### WHAT YOU HAVE TO DO
Reproduce exactly, and only, the lines running from the start of the entries below to the line containing "Answer: E_form -0.20 eV/atom".

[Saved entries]
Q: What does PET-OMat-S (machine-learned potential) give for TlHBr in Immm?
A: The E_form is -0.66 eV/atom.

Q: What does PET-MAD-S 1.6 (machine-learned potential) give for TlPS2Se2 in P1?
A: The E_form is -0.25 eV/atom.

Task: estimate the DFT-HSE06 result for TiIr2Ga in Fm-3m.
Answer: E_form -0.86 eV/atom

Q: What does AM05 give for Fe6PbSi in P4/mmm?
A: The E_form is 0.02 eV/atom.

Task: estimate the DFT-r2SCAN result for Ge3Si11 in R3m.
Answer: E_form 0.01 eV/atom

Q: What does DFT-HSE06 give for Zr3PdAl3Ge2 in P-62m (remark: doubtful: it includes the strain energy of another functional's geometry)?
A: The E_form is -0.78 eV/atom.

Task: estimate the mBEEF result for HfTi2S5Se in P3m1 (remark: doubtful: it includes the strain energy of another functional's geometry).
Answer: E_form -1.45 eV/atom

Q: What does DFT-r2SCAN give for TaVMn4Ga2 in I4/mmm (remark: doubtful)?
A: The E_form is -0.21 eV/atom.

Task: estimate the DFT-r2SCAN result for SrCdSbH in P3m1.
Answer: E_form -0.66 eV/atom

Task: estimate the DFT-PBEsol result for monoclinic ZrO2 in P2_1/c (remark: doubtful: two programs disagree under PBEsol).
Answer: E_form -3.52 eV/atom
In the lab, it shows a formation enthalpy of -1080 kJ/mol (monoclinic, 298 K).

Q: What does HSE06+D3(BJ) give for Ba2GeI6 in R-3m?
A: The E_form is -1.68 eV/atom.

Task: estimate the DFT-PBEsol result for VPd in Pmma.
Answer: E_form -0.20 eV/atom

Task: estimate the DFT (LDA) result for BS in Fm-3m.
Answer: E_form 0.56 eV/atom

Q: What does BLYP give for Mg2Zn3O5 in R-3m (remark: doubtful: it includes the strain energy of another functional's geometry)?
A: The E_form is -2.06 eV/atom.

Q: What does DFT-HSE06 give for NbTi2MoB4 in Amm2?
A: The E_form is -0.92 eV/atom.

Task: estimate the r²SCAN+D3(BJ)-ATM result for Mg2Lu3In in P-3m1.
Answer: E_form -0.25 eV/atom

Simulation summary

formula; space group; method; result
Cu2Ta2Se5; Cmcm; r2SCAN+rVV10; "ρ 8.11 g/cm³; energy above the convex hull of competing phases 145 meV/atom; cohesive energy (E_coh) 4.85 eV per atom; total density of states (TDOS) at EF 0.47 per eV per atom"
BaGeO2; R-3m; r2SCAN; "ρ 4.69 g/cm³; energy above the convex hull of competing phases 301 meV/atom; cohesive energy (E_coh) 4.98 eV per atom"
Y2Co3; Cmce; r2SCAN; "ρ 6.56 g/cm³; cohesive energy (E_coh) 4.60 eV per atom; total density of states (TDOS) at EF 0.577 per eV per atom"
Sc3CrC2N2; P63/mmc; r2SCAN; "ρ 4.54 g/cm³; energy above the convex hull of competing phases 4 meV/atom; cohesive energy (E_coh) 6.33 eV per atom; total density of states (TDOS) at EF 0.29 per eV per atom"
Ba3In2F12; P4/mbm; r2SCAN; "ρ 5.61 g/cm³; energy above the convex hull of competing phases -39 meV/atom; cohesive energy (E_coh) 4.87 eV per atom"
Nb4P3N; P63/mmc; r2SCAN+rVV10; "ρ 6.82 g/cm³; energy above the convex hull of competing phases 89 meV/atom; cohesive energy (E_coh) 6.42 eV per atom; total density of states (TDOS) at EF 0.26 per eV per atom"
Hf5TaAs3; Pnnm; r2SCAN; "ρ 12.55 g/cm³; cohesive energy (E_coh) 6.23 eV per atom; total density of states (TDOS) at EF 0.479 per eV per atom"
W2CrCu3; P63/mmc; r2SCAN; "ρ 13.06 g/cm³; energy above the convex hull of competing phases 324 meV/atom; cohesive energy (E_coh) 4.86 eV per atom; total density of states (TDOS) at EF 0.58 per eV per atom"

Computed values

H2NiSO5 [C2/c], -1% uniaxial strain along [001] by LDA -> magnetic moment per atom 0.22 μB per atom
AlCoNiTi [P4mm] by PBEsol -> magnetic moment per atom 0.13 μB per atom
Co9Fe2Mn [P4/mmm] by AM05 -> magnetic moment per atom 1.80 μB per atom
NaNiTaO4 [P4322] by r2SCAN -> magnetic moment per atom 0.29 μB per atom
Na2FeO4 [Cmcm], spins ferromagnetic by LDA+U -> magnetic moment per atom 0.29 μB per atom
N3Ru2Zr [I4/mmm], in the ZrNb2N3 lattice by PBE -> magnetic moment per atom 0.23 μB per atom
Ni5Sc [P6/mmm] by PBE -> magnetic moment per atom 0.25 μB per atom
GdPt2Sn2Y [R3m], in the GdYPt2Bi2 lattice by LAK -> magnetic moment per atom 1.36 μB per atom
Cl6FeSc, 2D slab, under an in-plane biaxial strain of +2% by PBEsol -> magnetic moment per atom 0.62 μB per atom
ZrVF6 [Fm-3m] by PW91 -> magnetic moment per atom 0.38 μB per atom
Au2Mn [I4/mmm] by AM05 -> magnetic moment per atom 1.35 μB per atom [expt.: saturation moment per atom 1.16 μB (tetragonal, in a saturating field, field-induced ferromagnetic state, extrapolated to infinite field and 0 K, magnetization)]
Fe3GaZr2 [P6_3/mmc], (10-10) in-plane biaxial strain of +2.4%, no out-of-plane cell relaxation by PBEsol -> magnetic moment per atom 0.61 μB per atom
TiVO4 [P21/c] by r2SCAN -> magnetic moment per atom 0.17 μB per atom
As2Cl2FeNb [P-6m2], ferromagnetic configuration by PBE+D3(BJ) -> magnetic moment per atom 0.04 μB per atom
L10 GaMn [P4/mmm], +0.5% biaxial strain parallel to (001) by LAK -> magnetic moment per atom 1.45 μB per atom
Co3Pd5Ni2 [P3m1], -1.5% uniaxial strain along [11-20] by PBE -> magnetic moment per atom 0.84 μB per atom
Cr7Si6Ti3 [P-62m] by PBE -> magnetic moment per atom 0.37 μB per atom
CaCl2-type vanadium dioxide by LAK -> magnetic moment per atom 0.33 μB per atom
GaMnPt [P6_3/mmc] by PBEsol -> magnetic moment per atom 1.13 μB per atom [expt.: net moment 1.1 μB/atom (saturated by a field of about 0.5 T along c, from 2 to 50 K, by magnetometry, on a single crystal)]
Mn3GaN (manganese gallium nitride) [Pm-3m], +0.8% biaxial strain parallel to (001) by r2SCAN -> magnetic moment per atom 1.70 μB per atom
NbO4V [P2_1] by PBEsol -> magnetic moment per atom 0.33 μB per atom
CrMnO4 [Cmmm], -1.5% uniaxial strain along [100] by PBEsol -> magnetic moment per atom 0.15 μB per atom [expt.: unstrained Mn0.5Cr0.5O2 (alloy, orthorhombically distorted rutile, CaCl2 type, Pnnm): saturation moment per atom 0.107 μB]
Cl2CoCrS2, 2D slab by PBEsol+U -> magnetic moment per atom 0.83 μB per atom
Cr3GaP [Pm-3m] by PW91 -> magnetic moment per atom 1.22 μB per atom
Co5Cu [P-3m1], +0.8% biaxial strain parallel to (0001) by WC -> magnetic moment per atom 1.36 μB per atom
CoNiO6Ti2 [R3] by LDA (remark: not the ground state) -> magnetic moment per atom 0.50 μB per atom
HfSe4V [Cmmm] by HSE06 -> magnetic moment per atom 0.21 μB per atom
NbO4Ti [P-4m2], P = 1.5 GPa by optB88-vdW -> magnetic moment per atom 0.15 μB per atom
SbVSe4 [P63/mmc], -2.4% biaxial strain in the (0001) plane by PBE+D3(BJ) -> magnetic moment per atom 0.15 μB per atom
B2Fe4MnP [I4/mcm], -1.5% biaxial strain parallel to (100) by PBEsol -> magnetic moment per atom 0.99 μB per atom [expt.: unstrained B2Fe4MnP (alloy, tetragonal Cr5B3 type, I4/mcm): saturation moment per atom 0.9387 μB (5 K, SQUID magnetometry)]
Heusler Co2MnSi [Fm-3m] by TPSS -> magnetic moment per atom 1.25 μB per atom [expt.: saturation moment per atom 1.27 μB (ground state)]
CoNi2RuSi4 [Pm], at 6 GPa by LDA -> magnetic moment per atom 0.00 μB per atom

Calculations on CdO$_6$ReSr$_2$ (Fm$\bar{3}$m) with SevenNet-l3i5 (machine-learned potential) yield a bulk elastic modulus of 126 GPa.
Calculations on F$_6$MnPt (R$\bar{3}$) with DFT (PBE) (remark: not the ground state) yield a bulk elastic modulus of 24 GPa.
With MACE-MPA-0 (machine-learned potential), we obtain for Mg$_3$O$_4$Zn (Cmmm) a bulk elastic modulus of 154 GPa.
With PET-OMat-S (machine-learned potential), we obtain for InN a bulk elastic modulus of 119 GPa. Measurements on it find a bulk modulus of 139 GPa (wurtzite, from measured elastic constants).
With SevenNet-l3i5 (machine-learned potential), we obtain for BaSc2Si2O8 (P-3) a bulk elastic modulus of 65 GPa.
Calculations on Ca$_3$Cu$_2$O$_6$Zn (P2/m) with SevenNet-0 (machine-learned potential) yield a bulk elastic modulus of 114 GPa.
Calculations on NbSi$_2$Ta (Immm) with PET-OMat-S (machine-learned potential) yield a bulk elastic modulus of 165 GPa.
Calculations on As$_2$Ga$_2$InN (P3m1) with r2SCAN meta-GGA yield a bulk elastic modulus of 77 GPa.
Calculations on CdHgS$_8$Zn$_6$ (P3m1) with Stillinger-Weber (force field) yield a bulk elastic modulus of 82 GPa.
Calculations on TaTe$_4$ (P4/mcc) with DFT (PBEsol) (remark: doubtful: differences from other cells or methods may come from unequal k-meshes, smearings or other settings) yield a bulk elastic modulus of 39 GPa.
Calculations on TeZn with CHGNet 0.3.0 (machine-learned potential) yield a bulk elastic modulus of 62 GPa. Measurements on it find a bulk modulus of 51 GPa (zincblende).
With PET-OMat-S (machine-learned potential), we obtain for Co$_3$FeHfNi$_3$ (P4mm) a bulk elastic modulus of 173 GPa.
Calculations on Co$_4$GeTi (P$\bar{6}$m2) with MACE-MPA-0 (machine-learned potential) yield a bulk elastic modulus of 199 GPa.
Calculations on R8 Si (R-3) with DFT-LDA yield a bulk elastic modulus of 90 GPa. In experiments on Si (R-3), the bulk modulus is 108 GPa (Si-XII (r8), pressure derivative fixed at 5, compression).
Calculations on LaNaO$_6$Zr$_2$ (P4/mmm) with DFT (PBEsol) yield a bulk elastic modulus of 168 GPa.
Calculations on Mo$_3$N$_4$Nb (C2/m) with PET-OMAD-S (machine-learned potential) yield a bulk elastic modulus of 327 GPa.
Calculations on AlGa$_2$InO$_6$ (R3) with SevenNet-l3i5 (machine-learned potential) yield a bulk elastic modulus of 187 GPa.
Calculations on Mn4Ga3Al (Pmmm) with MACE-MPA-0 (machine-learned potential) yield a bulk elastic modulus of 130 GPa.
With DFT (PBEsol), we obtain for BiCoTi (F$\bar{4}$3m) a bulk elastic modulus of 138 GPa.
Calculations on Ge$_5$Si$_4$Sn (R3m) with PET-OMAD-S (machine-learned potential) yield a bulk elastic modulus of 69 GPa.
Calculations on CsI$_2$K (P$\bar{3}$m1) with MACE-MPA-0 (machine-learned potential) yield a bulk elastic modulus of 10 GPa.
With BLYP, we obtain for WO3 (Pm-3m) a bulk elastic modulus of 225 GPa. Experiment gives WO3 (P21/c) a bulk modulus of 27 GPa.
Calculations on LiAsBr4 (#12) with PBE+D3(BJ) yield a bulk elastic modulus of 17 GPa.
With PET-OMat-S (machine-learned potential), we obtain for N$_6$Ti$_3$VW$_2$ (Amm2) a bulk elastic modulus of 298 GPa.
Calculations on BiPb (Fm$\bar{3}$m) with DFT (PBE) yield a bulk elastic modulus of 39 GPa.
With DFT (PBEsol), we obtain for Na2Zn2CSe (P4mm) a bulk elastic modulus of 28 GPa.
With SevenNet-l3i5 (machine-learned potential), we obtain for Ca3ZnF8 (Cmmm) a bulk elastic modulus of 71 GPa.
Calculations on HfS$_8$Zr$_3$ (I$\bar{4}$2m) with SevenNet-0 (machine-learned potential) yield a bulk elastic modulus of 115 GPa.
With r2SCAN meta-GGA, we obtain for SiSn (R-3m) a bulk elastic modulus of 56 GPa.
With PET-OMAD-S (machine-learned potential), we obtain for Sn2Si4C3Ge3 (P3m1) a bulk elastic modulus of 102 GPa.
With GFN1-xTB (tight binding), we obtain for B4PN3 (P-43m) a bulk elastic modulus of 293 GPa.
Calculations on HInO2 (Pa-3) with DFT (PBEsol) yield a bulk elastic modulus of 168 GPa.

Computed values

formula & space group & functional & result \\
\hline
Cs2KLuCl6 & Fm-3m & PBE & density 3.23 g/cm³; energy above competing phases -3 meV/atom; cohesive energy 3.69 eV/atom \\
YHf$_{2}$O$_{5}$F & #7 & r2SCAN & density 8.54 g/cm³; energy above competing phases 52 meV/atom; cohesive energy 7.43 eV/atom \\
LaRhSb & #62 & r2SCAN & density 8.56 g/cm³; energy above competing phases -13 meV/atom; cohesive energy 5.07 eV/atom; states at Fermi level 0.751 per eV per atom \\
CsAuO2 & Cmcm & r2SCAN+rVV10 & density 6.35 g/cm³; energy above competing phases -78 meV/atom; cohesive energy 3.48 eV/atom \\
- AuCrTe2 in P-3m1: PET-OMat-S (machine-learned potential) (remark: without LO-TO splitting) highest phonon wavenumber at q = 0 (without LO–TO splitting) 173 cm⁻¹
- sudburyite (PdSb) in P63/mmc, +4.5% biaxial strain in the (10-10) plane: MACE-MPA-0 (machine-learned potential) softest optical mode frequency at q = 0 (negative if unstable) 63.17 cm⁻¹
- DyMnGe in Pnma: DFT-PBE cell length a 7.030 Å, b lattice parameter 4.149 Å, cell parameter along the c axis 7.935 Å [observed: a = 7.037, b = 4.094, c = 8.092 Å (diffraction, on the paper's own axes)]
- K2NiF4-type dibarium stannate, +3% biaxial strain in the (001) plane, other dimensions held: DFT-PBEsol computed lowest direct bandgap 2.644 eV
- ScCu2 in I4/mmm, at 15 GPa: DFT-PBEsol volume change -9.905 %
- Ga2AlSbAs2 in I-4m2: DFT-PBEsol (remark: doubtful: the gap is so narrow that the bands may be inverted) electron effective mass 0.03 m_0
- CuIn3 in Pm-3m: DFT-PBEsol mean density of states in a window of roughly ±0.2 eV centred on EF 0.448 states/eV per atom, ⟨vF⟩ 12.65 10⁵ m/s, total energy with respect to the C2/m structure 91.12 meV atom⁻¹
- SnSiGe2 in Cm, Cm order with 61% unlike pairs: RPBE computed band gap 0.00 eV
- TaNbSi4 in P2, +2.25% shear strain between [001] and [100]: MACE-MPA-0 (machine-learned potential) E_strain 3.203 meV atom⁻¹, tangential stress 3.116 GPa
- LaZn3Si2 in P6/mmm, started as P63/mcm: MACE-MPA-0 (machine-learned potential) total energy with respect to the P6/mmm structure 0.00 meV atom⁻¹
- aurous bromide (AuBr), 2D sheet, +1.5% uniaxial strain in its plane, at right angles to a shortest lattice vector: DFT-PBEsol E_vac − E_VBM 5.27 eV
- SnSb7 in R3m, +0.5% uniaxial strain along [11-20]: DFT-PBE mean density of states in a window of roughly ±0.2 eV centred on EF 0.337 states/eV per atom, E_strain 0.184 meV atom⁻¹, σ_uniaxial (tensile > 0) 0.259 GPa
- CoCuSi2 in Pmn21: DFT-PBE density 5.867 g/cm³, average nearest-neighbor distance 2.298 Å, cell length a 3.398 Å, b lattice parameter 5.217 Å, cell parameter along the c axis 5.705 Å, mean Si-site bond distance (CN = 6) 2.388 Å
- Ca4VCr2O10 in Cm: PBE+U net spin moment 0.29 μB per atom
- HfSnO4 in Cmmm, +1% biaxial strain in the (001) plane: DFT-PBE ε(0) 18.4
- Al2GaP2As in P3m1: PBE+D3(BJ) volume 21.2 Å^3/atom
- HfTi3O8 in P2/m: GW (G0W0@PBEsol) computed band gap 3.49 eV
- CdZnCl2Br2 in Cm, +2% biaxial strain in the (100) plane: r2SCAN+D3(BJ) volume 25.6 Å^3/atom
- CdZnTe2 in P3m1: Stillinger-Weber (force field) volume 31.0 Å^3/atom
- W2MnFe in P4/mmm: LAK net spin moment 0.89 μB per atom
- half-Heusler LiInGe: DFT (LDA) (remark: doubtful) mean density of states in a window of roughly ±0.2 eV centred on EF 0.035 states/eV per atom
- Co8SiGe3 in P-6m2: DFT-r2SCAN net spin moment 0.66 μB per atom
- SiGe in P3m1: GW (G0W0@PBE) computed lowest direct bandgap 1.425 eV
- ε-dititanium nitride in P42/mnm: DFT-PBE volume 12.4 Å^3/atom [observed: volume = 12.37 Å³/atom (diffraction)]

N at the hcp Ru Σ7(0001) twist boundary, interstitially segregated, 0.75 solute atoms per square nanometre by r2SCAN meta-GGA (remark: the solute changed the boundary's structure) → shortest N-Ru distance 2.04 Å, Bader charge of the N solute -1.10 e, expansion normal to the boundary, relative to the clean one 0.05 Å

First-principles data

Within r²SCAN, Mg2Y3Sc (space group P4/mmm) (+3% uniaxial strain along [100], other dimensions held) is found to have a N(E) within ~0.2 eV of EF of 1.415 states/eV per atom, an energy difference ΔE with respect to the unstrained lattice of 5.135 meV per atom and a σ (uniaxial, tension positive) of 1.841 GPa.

### REPLY TO THE EXERCISE
Q: What does PET-OMat-S (machine-learned potential) give for TlHBr in Immm?
A: The E_form is -0.66 eV/atom.

Q: What does PET-MAD-S 1.6 (machine-learned potential) give for TlPS2Se2 in P1?
A: The E_form is -0.25 eV/atom.

Task: estimate the DFT-HSE06 result for TiIr2Ga in Fm-3m.
Answer: E_form -0.86 eV/atom

Q: What does AM05 give for Fe6PbSi in P4/mmm?
A: The E_form is 0.02 eV/atom.

Task: estimate the DFT-r2SCAN result for Ge3Si11 in R3m.
Answer: E_form 0.01 eV/atom

Q: What does DFT-HSE06 give for Zr3PdAl3Ge2 in P-62m (remark: doubtful: it includes the strain energy of another functional's geometry)?
A: The E_form is -0.78 eV/atom.

Task: estimate the mBEEF result for HfTi2S5Se in P3m1 (remark: doubtful: it includes the strain energy of another functional's geometry).
Answer: E_form -1.45 eV/atom

Q: What does DFT-r2SCAN give for TaVMn4Ga2 in I4/mmm (remark: doubtful)?
A: The E_form is -0.21 eV/atom.

Task: estimate the DFT-r2SCAN result for SrCdSbH in P3m1.
Answer: E_form -0.66 eV/atom

Task: estimate the DFT-PBEsol result for monoclinic ZrO2 in P2_1/c (remark: doubtful: two programs disagree under PBEsol).
Answer: E_form -3.52 eV/atom
In the lab, it shows a formation enthalpy of -1080 kJ/mol (monoclinic, 298 K).

Q: What does HSE06+D3(BJ) give for Ba2GeI6 in R-3m?
A: The E_form is -1.68 eV/atom.

Task: estimate the DFT-PBEsol result for VPd in Pmma.
Answer: E_form -0.20 eV/atom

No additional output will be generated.